FTSE 350 DB pension deficits fall by £8bn - Mercer

The defined benefit pension deficit for the UK’s 350 largest listed companies has fallen from £160bn at the end of August to £152bn at the end of September, Mercer has reported.

According to Mercer’s Pension Risk Survey, while corporate bond yields increased over the month, the benefits were largely offset by a rise in market implied inflation. A rise in corporate bond yields alone in September would have reduced liabilities close to 4.5 per cent, equivalent to around £40bn.

Asset values fell by £5bn at 30 September 206 to £720bn from £725bn the previous month. Liability values also decreased by £13bn from £885bn to £872bn.

Mercer’s data relates to about 50 per cent of all UK pension scheme liabilities and analyses pension deficits calculated using the approach companies have to adopt for their corporate accounts.

Mercer Retirement business senior partner Ali Tayyebi said: “The net change in deficits from the start to the end of September has been relatively small compared to recent months but it does buck the trend of the straight increase in deficits month on month since February. Even so, deficits have increased by over £100bn since the start of the year.

“As we approach the accounting year end for many companies we are getting nearer to the time that these deficits will now be crystallised on the balance sheet.”

Mercer Financial Strategy Group senior consultant Le Roy van Zyl added: “September was another very volatile month in pension scheme financing.
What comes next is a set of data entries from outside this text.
Simulation summary

With DFT-LDA, we obtain for trigonal Al4InPN6 (P3m1) (on the lattice of InAl4BN6) a density of states within about 0.4 eV of the Fermi level of 0.102 states/eV per atom. With DFT (PBEsol), we obtain for monoclinic NiPt7Ge3Si5 (Pm) a density of states within about 0.4 eV of the Fermi level of 0.279 states/eV per atom. With optB88-vdW, we obtain for Mo3ReS5Se3 (P3m1) (+2.4% uniaxial strain along [11-20], other dimensions held) a density of states within about 0.4 eV of the Fermi level of 0.316 states/eV per atom. With DFT (PBE), we obtain for hexagonal FeSb (iron monoantimonide) (P63/mmc) (spins alternating (0001) planes) a density of states within about 0.4 eV of the Fermi level of 1.359 states/eV per atom, a largest spin moment on one atom of 0.000 μB and an energy relative to the ferromagnetic start of 142.3 meV per Fe atom. Calculations on Mg2HgIn2Sn (Pm) with DFT (PBEsol) yield a density of states within about 0.4 eV of the Fermi level of 0.396 states/eV per atom. With rev-vdW-DF2, we obtain for orthorhombic Mo2WNbS8 (Imm2) (remark: doubtful) a density of states within about 0.4 eV of the Fermi level of 0.230 states/eV per atom. With r2SCAN meta-GGA, we obtain for orthorhombic NiWO4 (nickel tungstate) (Cmmm) (no spin) (remark: doubtful) a density of states within about 0.4 eV of the Fermi level of 0.563 states/eV per atom. With PBE+D3(BJ), we obtain for tetragonal Co2Sr3O5Cl2 (I4/mmm) a density of states within about 0.4 eV of the Fermi level of 0.576 states/eV per atom and a spin polarisation near the Fermi level of -67.32 %. With DFT (PBEsol), we obtain for Sb8Se3Te (P3m1) (-3.6% biaxial strain in the (0001) plane) a density of states within about 0.4 eV of the Fermi level of 0.398 states/eV per atom, an energy relative to the unstrained cell of 17.36 meV/atom and a mean in-plane stress, positive in tension of -2.782 GPa. Calculations on NbZr3O8 (P-4m2) with RPBE (remark: doubtful) yield a density of states within about 0.4 eV of the Fermi level of 0.256 states/eV per atom. With optB88-vdW, we obtain for trigonal Nb3SnPb2O9 (P-3m1) a density of states within about 0.4 eV of the Fermi level of 0.368 states/eV per atom. Calculations on orthorhombic MoW2TaS8 (Pmm2) (+2.4% uniaxial strain along [100]) with r2SCAN meta-GGA yield a density of states within about 0.4 eV of the Fermi level of 0.212 states/eV per atom. Calculations on trigonal Ni9Fe2Mn (P-3m1) (+3% biaxial strain in the (0001) plane) with DFT (PBEsol) yield a density of states within about 0.4 eV of the Fermi level of 0.856 states/eV per atom, a spin polarisation near the Fermi level of -39.53 %, a largest spin moment on one atom of 3.279 μB, an energy relative to the unstrained cell of 24.76 meV/atom and a mean in-plane stress, positive in tension of 11.49 GPa. With DFT (PBE), we obtain for Mn3Ni6InGa2 (P-3m1) (-2.4% biaxial strain in the (0001) plane) a density of states within about 0.4 eV of the Fermi level of 0.665 states/eV per atom, a spin polarisation near the Fermi level of -26.15 %, a largest spin moment on one atom of 3.268 μB, an energy relative to the unstrained cell of 13.81 meV/atom and a mean in-plane stress, positive in tension of -7.323 GPa. Calculations on orthorhombic NbTaP2 (Pmm2) with r2SCAN meta-GGA yield a density of states within about 0.4 eV of the Fermi level of 0.198 states/eV per atom. With DFT (PBE), we obtain for GeSi2C2Sn (P3m1) (-0.8% uniaxial strain along [11-20]) a density of states within about 0.4 eV of the Fermi level of 0.126 states/eV per atom. With DFT-LDA, we obtain for monoclinic Ti7ZrN4 (Cm) (+1% biaxial strain in the (001) plane) a density of states within about 0.4 eV of the Fermi level of 0.538 states/eV per atom. Calculations on orthorhombic SnGe2WO8 (Cmm2) with DFT (PBE) yield a density of states within about 0.4 eV of the Fermi level of 0.234 states/eV per atom. Calculations on trigonal Mo2WTaSe8 (P3m1) (+2% biaxial strain in the (0001) plane) with optB88-vdW yield a density of states within about 0.4 eV of the Fermi level of 0.195 states/eV per atom. With PBE+rVV10L, we obtain for trigonal Mo3TiSe4Te4 (P3m1) (-1% biaxial strain in the (0001) plane) a density of states within about 0.4 eV of the Fermi level of 0.335 states/eV per atom. Calculations on orthorhombic Ti2Zr3HfN6 (Amm2) (-3% biaxial strain in the (001) plane) with r2SCAN meta-GGA (remark: doubtful) yield a density of states within about 0.4 eV of the Fermi level of 0.325 states/eV per atom. Calculations on Ta4Ti3C7 (Cm) (-3% biaxial strain in the (001) plane, other dimensions held) with DFT (PBEsol) yield a density of states within about 0.4 eV of the Fermi level of 0.281 states/eV per atom and a mean in-plane stress, positive in tension of -26.39 GPa. Calculations on a two-dimensional crystal of NiO (nickel oxide) (on the lattice of CuO) with DFT (PBE) yield a density of states within about 0.4 eV of the Fermi level of 0.833 states/eV per atom, a spin polarisation near the Fermi level of -45.79 % and a largest spin moment on one atom of 0.923 μB. Calculations on Mo9PtNiCu (P4mm) with DFT (PBE) yield a density of states within about 0.4 eV of the Fermi level of 0.756 states/eV per atom. Calculations on trigonal Sn7Si5 (P3m1) (at 1.5 GPa) with DFT (PBE) yield a density of states within about 0.4 eV of the Fermi level of 0.190 states/eV per atom. Calculations on tetragonal WTaO4 (P-421m) with LAK yield a density of states within about 0.4 eV of the Fermi level of 0.338 states/eV per atom. Calculations on orthorhombic CoWSi (Amm2) with DFT (PBE) yield a density of states within about 0.4 eV of the Fermi level of 0.599 states/eV per atom. With DFT (PBEsol), we obtain for Sn3C2Ge (P3m1) (-3.6% biaxial strain in the (0001) plane, other dimensions held) a density of states within about 0.4 eV of the Fermi level of 0.251 states/eV per atom and a mean in-plane stress, positive in tension of -7.680 GPa. With DFT (PBEsol), we obtain for trigonal CrTiN2 (P-3m1) (+1% biaxial strain in the (0001) plane) a density of states within about 0.4 eV of the Fermi level of 0.594 states/eV per atom, a spin polarisation near the Fermi level of 31.35 %, a largest spin moment on one atom of 2.341 μB, an energy relative to the unstrained cell of 2.878 meV/atom and a mean in-plane stress, positive in tension of 5.416 GPa. With DFT (PBE), we obtain for trigonal Mo7CrN8 (P3m1) a density of states within about 0.4 eV of the Fermi level of 0.443 states/eV per atom. With DFT (PBE), we obtain for Cr7MoN8 (Cm) (-0.75% biaxial strain in the (001) plane) (remark: doubtful: the cells may differ in a second way, such as a distortion that only some of them made, so their differences needn't come from the stated change) a density of states within about 0.4 eV of the Fermi level of 0.618 states/eV per atom, an energy relative to the unstrained cell of 0.727 meV/atom and a mean in-plane stress, positive in tension of -3.804 GPa. Calculations on hexagonal Ti2TaC2Si (P-6m2) with WC yield a density of states within about 0.4 eV of the Fermi level of 0.366 states/eV per atom.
Formula & Symmetry & Case & Functional & Remark & Result & observed \\
\hline
(001) Pt$_{2}$Th surface & I4/mmm & film 14.3 angstroms in thickness & r²SCAN & - & E$_{surf}$ 1.17 J/m^2 & - \\
(11$\bar{2}$0) Bi$_{2}$CaLi$_{2}$Na$_{2}$ surface & R$\bar{3}$m & film 7.4 angstroms in thickness & HSE12 & - & ionization energy 4.17 eV & - \\
(001) Ti$_{2}$TaO$_{6}$ surface & P4$_{2}$/mnm & film 8.9 angstroms in thickness & r²SCAN & - & average distance from each atom to its closest neighbor 1.897 Å; geometric slab thickness excluding atomic radii 7.463 Å; shortest interatomic distance 1.874 Å & - \\
(10$\bar{1}$1) Cr$_{7}$Mo$_{6}$ surface & R$\bar{3}$m & film 12.3 angstroms in thickness & PBEsol & - & E$_{surf}$ 3.39 J/m^2 & - \\
Ir$_{5}$Mn & - & (010)-oriented slab, thickness t ≈ 11 Å & HSE06 & - & DOS within ~0.2 eV of E$_{F}$ 0.719 states/eV per atom; spin polarisation near the Fermi level 23.83 %; largest local spin magnetic moment μ$_{spin}$ 3.804 Bohr magnetons & - \\
V$_{2}$Ti & P6$_{3}$/mmc & - & SOGGA & - & DOS within ~0.4 eV of E$_{F}$ 1.904 states/eV per atom & - \\
Ga$_{3}$In$_{3}$PAs$_{5}$ & Pm & zinc replacing indium (next to 2 As and 2 P), substitution level 1/6 & HSE06 & doubtful: it includes the strain energy of another functional's geometry & ΔE$_{sub}$ 0.86 eV & - \\
cubic indium germanate & - & rhenium replacing indium, substitution level 1/8 & HSE06 & - & calculated E$_{gap}$ (HOMO-LUMO) 0.721 eV; net spin magnetic moment per cell 0.000 Bohr magnetons; largest local spin magnetic moment μ$_{spin}$ 0.002 Bohr magnetons & - \\
CePdGa6 & P4/mmm & - & PBEsol & - & length of lattice vector a 4.317 Å & a = 4.345, c = 7.917 Å (layered tetragonal, single crystal X-ray diffraction) \\
potassium tetrabromoplatinate(II) & P4/mmm & selenium replacing bromine, substitution level 1/16 & r2SCANh & doubtful: the result may have an error that comes from the set-up or the analysis & largest local spin magnetic moment μ$_{spin}$ 0.390 Bohr magnetons & - \\
(311) body-centered cubic tantalum surface & - & film 3.5 angstroms in thickness & HSE06 & - & calculated band gap E$_{g}$ 0.00 eV & bulk Ta (Im-3m): band gap = 0 eV (a metal, no gap) \\
MgCd2Zn2Se5 & R3m & (11-20) surface, 8.3 Å film & HSE03 & - & calculated band gap E$_{g}$ 2.46 eV & - \\
LuScCl4Br2 & C2 & - & rev-vdW-DF2 & - & atomic volume 28.5 Å3/atom & - \\
WTa$_{4}$C$_{2}$N$_{3}$ & P3m1 & neutral vacancy on the tantalum sublattice (site 2 of 4), relative to the pure elements, supercell of 40 atoms & r2SCAN+SOC & - & energy of formation 4.02 eV & - \\
PdGeSe3 & C2/m & Ga substituting for Ge, 1 in 6 & r²SCAN & doubtful: it includes the strain energy of another functional's geometry & ΔE$_{sub}$ -0.10 eV & - \\
CdY$_{2}$Ge$_{2}$ & P4/mbm & mercury replacing cadmium, substitution level 1/6 & HSE06 & - & DOS within ~0.4 eV of E$_{F}$ 0.239 states/eV per atom & - \\
Ga$_{2}$AgAsSeS & C222$_{1}$ & - & r²SCAN & - & average electron effective mass 0.09 m_e & - \\
SnAlV$_{6}$ & Pm$\bar{3}$ & cadmium replacing aluminum, substitution level 1/4 & r2SCAN+SOC & doubtful: it includes the strain energy of another functional's geometry & ΔE$_{sub}$ 1.59 eV & - \\
MoW$_{2}$HfSi$_{7}$As & Amm2 & intermediate pair configuration & r²SCAN & doubtful: the reference from which the result counts may be unsound & binding energy E$_{b}$ of the defect pair (negative for attraction) 0.053 eV & - \\
Ti$_{5}$Ge$_{3}$ & P$\bar{3}$1m & tin replacing germanium, substitution level 1/18 & LDA & - & DOS within ~0.4 eV of E$_{F}$ 0.781 states/eV per atom & - \\
LiNa$_{4}$I$_{5}$ & R$\bar{3}$m & neutral vacancy on the iodine sublattice (site 2 of 3), relative to the pure elements, supercell of 30 atoms & MACE-MPA-0 (machine-learned potential) & - & energy of formation 2.73 eV & - \\
SiAsS & - & neutral As-on-S antisite in a sheet, 36-atom cell & HSE06 & - & calculated max. energy gap near E$_{F}$ 1.412 eV; calculated E$_{gap}$ (HOMO-LUMO) 1.412 eV; net spin magnetic moment per cell 1 Bohr magnetons; largest local spin magnetic moment μ$_{spin}$ 0.371 Bohr magnetons & - \\
In$_{6}$Ti$_{5}$ & Immm & - & WC & - & DOS within ~0.4 eV of E$_{F}$ 0.901 states/eV per atom & - \\
(11$\bar{2}$0) Ti$_{2}$MgC surface & R3m & film 4.6 angstroms in thickness & HSE06 & doubtful: it includes the strain energy of another functional's geometry & E$_{surf}$ 2.20 J/m^2 & - \\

This volatility again underscores that schemes positioned for taking advantage of (frequently short lived) improvements in equity markets, interest and inflation rate market experience will have had valuable de-risking opportunities in recent months. Schemes who were able to transact are those that had pragmatic monitoring and execution frameworks in place.

“When deciding the best route forward, trustees and sponsors must clearly consider taking material steps to achieve cost-effective risk management; many clients have benefitted from a series of small but incremental changes over the course of the year."